LPPC generally alleges that the Air Force did not evaluate its proposal in accordance with the factors provided in the RFP, that the deficiencies could have been cured through discussions, and that the contracting officer's decision to exclude LPPC from the competitive range was arbitrary and capricious.

The evaluation of proposals and the determination of whether an offeror is in the competitive range are matters within the discretion of the contracting agency. Vista Videocassette Services, Inc., B-230699, July 15, 1988, 88-2 CPD Para. 55. In reviewing protests against allegedly improper evaluations, it is not the function of our Office to determine the relative merits of competing proposals, but rather to examine the record to determine whether the agency's judgment was reasonable and in accord with stated evaluation criteria. Id. Our Office will not disturb an agency's decision to exclude a firm from the competitive range where its technical proposal is reasonably considered so deficient compared to other proposals that it would require major revisions to be made acceptable. General Exhibits, Inc., B-225271, May 5, 1987, 87-1 CPD Para. 473.

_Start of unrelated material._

TaMo₇ (Im3̄m, cubic)
functional: DFT-PBEsol
electronic density of states near the Fermi level (within about 0.2 eV): 0.598 states/eV per atom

The record supports the agency's conclusion that LPPC's proposal was unacceptable. The principal reason that LPPC's proposal was determined unacceptable, which we find dispositive, was that it failed to provide adequate experienced and qualified personnel to perform the requirements. Specifically, the vast majority of the proposed personnel failed to meet the RFP's stated requirements, and for each of the management positions, none of the proposed managers met the qualification requirements. For example, candidates for the positions of configuration manager (software) and (hardware) were required to have a minimum of 7 years experience on Department of Defense (DOD) Weapons System Programs. LPPC did not submit a resume for the person it designated configuration manger (software). Similarly, LPPC did not submit a resume for its proposed configuration manager (hardware). Further, none of LPPC's proposed personnel in this area had more than 3 years experience in configuration management and two of the proposed managers had no configuration management experience.

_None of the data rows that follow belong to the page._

Simulation summary

crystal  symmetry  system  functional  remark  total magnetic moment per atom [μB/atom]  observed
TaMnB4  R3m  +1% biaxial strain in the (0001) plane  PBEsol  -  0.22  -
BaVFeO$_4$  Cm  -  r2SCAN  -  0.00  -
W$_3$VS$_7$Se  P3m1  -1% biaxial strain in the (0001) plane  PBE+D3(BJ)  -  0.06  -
TaNbV$_2$O$_8$  P$\bar{1}$  spins alternating (001) planes  PBE  -  0.00  -
monoclinic Fe$_3$Se$_4$  -  spins alternating (010) planes  PBEsol  -  0.00  Fe3Se4 (ordered NiAs type, C2/m): saturation moment per atom = 0.0986 μB
FeCoB$_2$  Amm2  -  r2SCAN  -  0.27  -
PtPdNi2  C2/m  +1% uniaxial strain along [100]  BLYP  -  0.53  -
TiPS$_3$  R$\bar{3}$  -1% biaxial strain in the (0001) plane  PBE+D3(BJ)  -  0.13  -
MnAs  Pnma  -  PBEsol  -  0.81  MnAs (phase not stated): saturation moment per atom = 1.7 μB (low-temperature saturation value)
FeReO$_5$  P4/n  -  PBE+U  -  0.00  -
LaCeBr$_6$  P$\bar{6}$  -1.5% uniaxial strain along [0001]  PBE+D3  -  0.12  -
HfWTi$_2$O$_8$  P$\bar{4}$m2  -  PBE  -  0.11  -
MnTiAsSb  P3m1  -  LDA  -  0.87  -
NbVO$_4$  Cmmm  +0.75% biaxial strain in the (001) plane  PBEsol  not the ground state  0.00  -
Pb$_2$ZrRuO$_6$  I4/m  -  PBEsol  -  0.20  -
full-Heusler Co$_2$ZrGa  Fm$\bar{3}$m  -  PBEsol  -  0.25  -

Our review of the record shows that the agency also properly determined that LPPC lacked qualified personnel for the position of data manager. The RFP required 7 years experience in data management on DOD programs including a minimum of 3 years full-time at the data manager level. LPPC proposed three individuals for the position; one had no data management experience, another had 1 year of relevant experience, and no resume was provided for the third. The other management positions (and all but one of the management support positions) were also severely deficient because the proposed personnel lacked the requisite experience or education or because LPPC failed to submit resumes. Based on the record, we think the Air Force reasonably concluded that LPPC's proposal would require major revisions to become technically acceptable and reasonably excluded the protester from the competitive range. /1/

Finally, LPPC argues that its exclusion from the competitive range was premature because the evaluation of its personnel was conducted before the Air Force received its response to a modification request seeking letters of intent from proposed personnel not currently employed by the offeror. We agree with the agency that this information would not provide any substantive changes to the initial proposal since it merely verifies potential employment of individuals previously proposed and evaluated. Thus, the modification request, and LPPC's response, would have no impact on the evaluation or on the competitive range determination.

The protest is denied.

/1/ LPPC also argues that the evaluation of personnel was, in effect, a determination of nonresponsibility which must be referred to the Small Business Administration for a certificate of competency (COC). Even if personnel qualifications were the primary reason for the LPPC's exclusion, such a traditional responsibility factor may be used to provide a comparative basis for selection of a contractor, and, under such circumstances, COC procedures are inapplicable. Arrowsmith Industries, Inc., B-233212, Feb. 8, 1989, 89-1 CPD Para. ***.